Politico reports that the Jan. 6 committee received copies of eight emails between Eastman and Trump attorney Kenneth Chesebro. These letters were reportedly part of the documents turned over to the House committee after District Court Judge David Carter determined they were relevant to determining whether Eastman, Donald Trump, and others had committed a crime in seeking to overturn the outcome of the 2020 election.
What’s in this first batch boils down to two conspirators seeking to add another member to their team—Supreme Court Justice Clarence Thomas. Eastman and Chesebro apparently recognized early that, since they had no real legal standing for their case, what they needed to do was pull in the one man who could help them.

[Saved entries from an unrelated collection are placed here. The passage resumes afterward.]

These calculated values have been blurred a little, so none is exact

We ran approximate HSE on the O<sub>C</sub>-N<sub>C</sub> associate in 4H-SiC in P6<sub>3</sub>mc, no. 186 and found that its transition level (+1/−1) below E<sub>c</sub> is 0.06 eV.
When the V<sub>Ga</sub>-Hf<sub>In</sub> associate in indium gallium zinc oxide InGaZnO<sub>4</sub> in P2/m, no. 10 (alloy with ordered site occupancy) is calculated with approximate HSE (remark: Hf_In–v_Ga(+3) can rearrange into a lower defect; the host may rearrange around Hf_In–v_Ga(+3); Hf_In–v_Ga(+2) can rearrange into a lower defect; the host may rearrange around Hf_In–v_Ga(+2); Hf_In–v_Ga can rearrange into a lower defect), the triple donor level (+3/+2) below E<sub>c</sub> is 2.48 eV.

All results below come from a machine-learned surrogate that estimates what the named method would give; none is a calculation or measurement. Some random noise has been added.

The entry for a vacancy decorated with three Bi on adjacent substitutional sites in Si after capturing one Li atom in an interstitial position (remark: all defects neutral) records the ML-predicted HSE06 interstitial-to-cluster binding energy as about 0.7 eV.
In ML-predicted HSE06, the incremental binding energy (separate cluster and interstitial minus the combined complex, all neutral) associated with diamond-cubic Ge (#227) containing a single C interstitial attached to a vacancy with one B on neighbouring lattice sites is about 4.6 eV.
We consider a Pt–Hf defect pair (Ptᵢ–Hfᵢ) in zinc-blende Si₀.₅Ge₀.₅ (ordered mixed crystal), for which the ML-predicted HSE06 E_bind (neutral pair from neutral constituents, positive = bound) is 1.36 eV.
The binding energy Eb for neutral defects (energy released on pairing) for As on Ge's site next to Be on Ge's site in zinc-blende SiGe (F-43m, an ordered alloy), according to ML-predicted HSE06, is 1.6 eV.
For a single H interstitial added to the vacancy-centred Se2V cluster in silicon-I, ML-predicted HSE06 gives the incremental binding energy (separate cluster and interstitial minus the combined complex, all neutral) as 2.51 eV.
The ML-predicted HSE06 result for the pair binding energy (energy cost of separating the pair) for neutral defects of a substitutional Pd atom paired with a substitutional Au atom (Pd_Ge–Au_Ge) in diamond-cubic germanium is about 0.2 eV.
The predicted binding energy of the complex (positive means attraction) for neutral defects for La on Si's site next to interstitial H in zinc-blende SiGe (F-43m, an ordered alloy), using ML-predicted HSE06, is 2.2 eV.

In particular, what they wanted was a ruling from Thomas that would force the Georgia legislature to acquiesce to the scheme of appointing false electors.
Chesebro: “We want to frame things so that Thomas could be the one to issue some sort of stay or other circuit justice opinion saying Georgia is in legitimate doubt...”
This was, of course, a lie. Chesebro knew it, Eastman knew it, Trump knew it. They knew that time was closing in, they had no evidence of fraud, and every case they had taken to court had been a loser. Which is what made this attempt to pull in Thomas their next move.
Chesebro: [Thomas is] “… our only chance to get a favorable judicial opinion by Jan. 6, which might hold up the Georgia count in Congress.”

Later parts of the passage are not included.